Like most anyone else who is able to hear or feel its message, I like music. I was a teenager in the 1960s, therefore I claim a peculiar kind of ownership of the Beatles, the Beach Boys, Crosby, Stills & Nash (and, to a lesser degree, Neil Young — he was an add-on), and eventually the Eagles. I didn’t care much for the Stones, though driving down the road bellowing Jumping Jack Flash at the top of my lungs and badly is something I’ve always liked doing.

I like Christmas music. I start playing it in the car in mid-October and don’t stop until the ball drops on New Year’s Eve. At church, even if the sermon doesn’t reach me, the music usually does. For a few shining moments during my children’s adolescent years, music gave us a common language. I didn’t like their rock and roll much, but sometimes I listened right, maybe with a mother’s heart, and heard what I should hear. But I guess I’m not really talking about the music there; I’m talking about hearing what my kids were trying to tell me.

Music is nice, but if I had to give it a number on a ten-scale of importance in my life, it would slip in there around five. Far more important than television and movies, but way behind books and sunsets. I would miss it if I couldn’t hear it anymore, but, you know, not that much. Like most writers, I have infinite esteem for the written word, and as one who tends to write short, I admire songwriters’ ability to condense entire thoughts into a few lines. But then, how hard can it be to write a couple of pages as opposed to a book?

The boyfriend, on the other hand, loves music. He plays the guitar and sings the first time I ever saw him was at a school dance (although he didn’t see me; that came later) and hears nuances in songs that I can’t even understand when he explains, much less hear with my own tin ear. He is not a man who cries, but I’ve seen tears slip from the corners of his eyes when he hears certain songs. Feels certain songs. He doesn’t like music videos because they tell the stories of the music differently than he hears them. Conversely, the videos give me a better understanding of what the songwriter and the artist are trying to say; they will make me like that which I previously did not.

We’ve gotten better about some things over the years. I’ve learned not to constantly interrupt him while he’s watching television, because he cares about what he’s watching. He’s learned not to badger me about books lying around because I love books. But we’ve never reached a communication point on music. He likes it loud; I want to barely hear it. He hears the lyrics instantly; I’m still saying “huh?” the fifth make that the tenth time I hear a song. He hears riffs and leads and chords; I hear that thing there in the middle somewhere. Like I said before, he feels the music. I don’t.

Except for sometimes.

I was at a program at my grandsons’ school. The fifth graders, including one little girl with a voice like starlight, sang a medley of patriotic songs to the veterans in the audience. Their fathers, grandfathers, and uncles. I didn’t know I was crying until my daughter’s friend Georgina said, “Oh, God, stop,” and gave me the tissue she wasn’t using.

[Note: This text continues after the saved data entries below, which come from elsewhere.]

Computed values

| formula | space group | case | experiment | theory | remark | result |
|---|---|---|---|---|---|---|
| wurtzite CdTe | No. 186 | (11-20) face, d_slab = 4.6 Å | - | PET-OMat-S (machine-learned potential) | - | surface energy σ 0.1 J m⁻² |
| LiAg3Pd2H4 | No. 38 | - | - | PET-MAD-S 1.6 (machine-learned potential) | - | G_Hill 15.55 GPa; VRH-averaged elastic modulus E 43.59 GPa; Γ-point frequency of the computational cell's topmost phonon branch 1624 cm-1; Hill-averaged Poisson ratio 0.401; speed of sound (longitudinal, polycrystalline) 3.403 km s⁻¹; isotropic aggregate VS 1.383 km s⁻¹ |
| fluorite CdF2 | - | (111) face, d_slab = 12.7 Å | - | PBE | - | surface energy σ 0.3 J m⁻² |
| BiSbSe3 | No. 62 | (100) face, d_slab = 11.6 Å | - | r2SCAN | doubtful: the k-points may have missed a band edge, or a crossing of bands | electron affinity χ 4.3 eV |
| Na2PS3 | No. 12 | (110) face, d_slab = 16.7 Å | - | PBE | - | IP 5.0 eV |
| MgCd2SeTe2 | No. 156 | - | - | PBE | without LO-TO splitting | top zone-centre optical mode 241 cm-1 |
| CdSe | - | thin (110)-oriented layer, ~9 Å thick, outermost Se replaced by S | - | PBE | - | IP 5.8 eV |
| Se | No. 152 | - | band gap = 1.8 eV (grey (trigonal)) | LDA | - | calculated max. energy gap near EF 0.303 eV; calculated HOMO-LUMO energy gap ΔEHL 0.303 eV |
| CoNiSi4 | P4/mmm | (101) surface, 9.3 Å film | - | PBEsol | - | E_vac − EF 5.1 eV |
| MgZnRh4O8 | No. 216 | neutral Rh vacancy defect, 28-atom simulation cell | - | PBE | - | average outward movement of the atoms coordinating the defect site 0.173 Å; displacement d_max of the most displaced host atom 0.237 Å |
| AlBNP | No. 160 | neutral N vacancy defect, 28-atom simulation cell | - | optB88-vdW | - | net spin magnetisation per cell 1 Bohr magnetons; maximum local spin moment 0.216 Bohr magnetons |
| r-BN | No. 160 | 2D form, 4 monolayers | - | LDA | doubtful | IP 6.1 eV |
| 3R-WS2 | No. 160 | 2D form, 4 monolayers | - | vdW-DF | doubtful | electron affinity χ 4.2 eV |
| SnGe2Si2 | No. 8 | - | - | MS2 | doubtful: it includes the strain energy of another functional's geometry | formation energy 0.1 eV atom⁻¹ |
| 1T-SnSe2 | No. 164 | 2D form, 2 monolayers | SnSe2 (P-3m1): electron affinity = 5.18 eV (n-type) | PBE+D3(BJ) | - | electron affinity χ 5.3 eV |
| PtGa | No. 5 | - | - | PBEsol | doubtful: the k-mesh, or the interpolation on it, may be too coarse | average DOS within approximately ±0.4 eV of the Fermi level 0.323 states/eV per atom |
| Cd2SeTe | No. 156 | (11-20) face, d_slab = 4.5 Å | - | optB88-vdW | doubtful: it includes the strain energy of another functional's geometry | surface energy σ 0.3 J m⁻² |
| Li2NbBiO6 | No. 148 | (11-20) face, d_slab = 10.4 Å | - | HSE06@PBE | - | calculated lowest direct band-gap energy E_dir 2.496 eV |
| W2S3Te | No. 156 | neutral Cu at an interstitial site, 24-atom simulation cell | - | PBE0 | doubtful: the moment doesn't fit the electron count, so bands are partly filled on this k-mesh | calculated max. energy gap near EF 0.492 eV; calculated HOMO-LUMO energy gap ΔEHL 0.000 eV; net spin magnetisation per cell 0.500 Bohr magnetons; maximum local spin moment 0.082 Bohr magnetons |
| pyrite-type AuSb2 | - | Cu replacing Au, 1 out of 8 | - | PBEsol | - | average DOS within approximately ±0.4 eV of the Fermi level 0.402 states/eV per atom |
| BaCoNiAs2 | No. 119 | - | - | PET-OMat-S (machine-learned potential) | without LO-TO splitting | top zone-centre optical mode 247 cm-1 |
| MnGaGe | No. 129 | (100) face, d_slab = 5.9 Å | - | PBEsol | - | average DOS within approximately ±0.2 eV of the Fermi level 0.728 states/eV per atom; near-EF spin polarization -31.32 %; maximum local spin moment 3.006 Bohr magnetons |
| BiSb3Se2Te4 | Cm | - | - | HSE06 | doubtful: the step to a band edge, which was taken from another method's bands, may not hold here | calculated band-gap energy 0.0 eV |
| HfTi | No. 12 | - | - | r2SCAN | doubtful: it includes the strain energy of another functional's geometry | formation energy 0.0 eV atom⁻¹ |
| wurtzite GaSb | No. 186 | (10-10) face, d_slab = 14.9 Å | - | LAK | doubtful: it includes the strain energy of another functional's geometry | surface energy σ 0.5 J m⁻² |
| WMoO4 | No. 187 | - | - | PET-OMat-S+D3(BJ) (machine-learned potential) | - | G_Hill 62.14 GPa; VRH-averaged elastic modulus E 161.6 GPa; elastic modulus C11 543.8 GPa; elastic modulus C12 198.8 GPa; elastic modulus C13 8.05 GPa; elastic modulus C33 111.4 GPa |
| rutile MgF2 | - | neutral H at an interstitial site, F-rich limit, 24-atom supercell | - | SCAN | doubtful: it includes the strain energy of another functional's geometry | formation enthalpy 3.0 eV |
| WMo2 | Fmmm | (010) surface, 11.2 Å film | - | PBEsol | - | E_vac − EF 4.7 eV |
| TiIrSi2 | No. 26 | neutral Ti vacancy defect, 32-atom cell, μi = μi(pure element) | - | PET-OMat-S (machine-learned potential) | - | formation enthalpy 1.3 eV |
| CoCuAl2 | P4/mmm | (110) surface, 4.0 Å film | - | PBEsol | - | average distance from each atom to its closest neighbor 2.480 Å; slab thickness d between the centres of the outermost atoms 2.098 Å; smallest interatomic separation 2.455 Å |
| Ca2Au2Pb | No. 127 | (100) face, d_slab = 4.0 Å | - | LDA | - | E_vac − EF 3.3 eV |
| BiSb | R3m | (11-20) surface, 4.5 Å film | - | LAK | - | electron affinity χ 4.3 eV |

And then there are the times I try to sing Puff, the Magic Dragon. At Peter, Paul, and Mary concerts, everyone sings along with “Puff.” Except me. And probably a few other moms of grown children who weep not for Puff but for the children we will always miss no matter how much we like the adults they became.

Or when we sing Amazing Grace in church. We get to the last verse, the one everyone sings loud and joyous, and my throat clogs up.

However, I flip the knobs of my car radio constantly, much like my husband does the TV remote. I’m looking for music I like, and it’s hard to find. When I do find something, it’s way too often accompanied by DJs who laugh too much and too loud. This is one of the reasons music is only a five on my importance scale.

Except...

The other night, I was folding clothes in the laundry room when I heard a song I like being played on television. I went in to listen, then sat down to watch the video. Thirty seconds later, I was in tears, mopping my eyes on the white sock in my hand. In less than three minutes, with words that only covered a few pages, the songwriter and the performing artist had combined forces to share a story it would take me an entire book to tell.

No, I don’t know how hard it is to write a couple of pages as compared to writing a book. And yes, I still have a tin ear and a voice bad enough to make the shower run the other way. However, I’ve learned to find music in strange places: conversations with adolescent children, the laughter of toddlers in a room (the post office lobby) that is a cacophony of adult voices, a turn of phrase in a book that walks easily through my mind all day.

A five. Did I say music was a five? Am I crazy? It’s at least an eight. And moving up.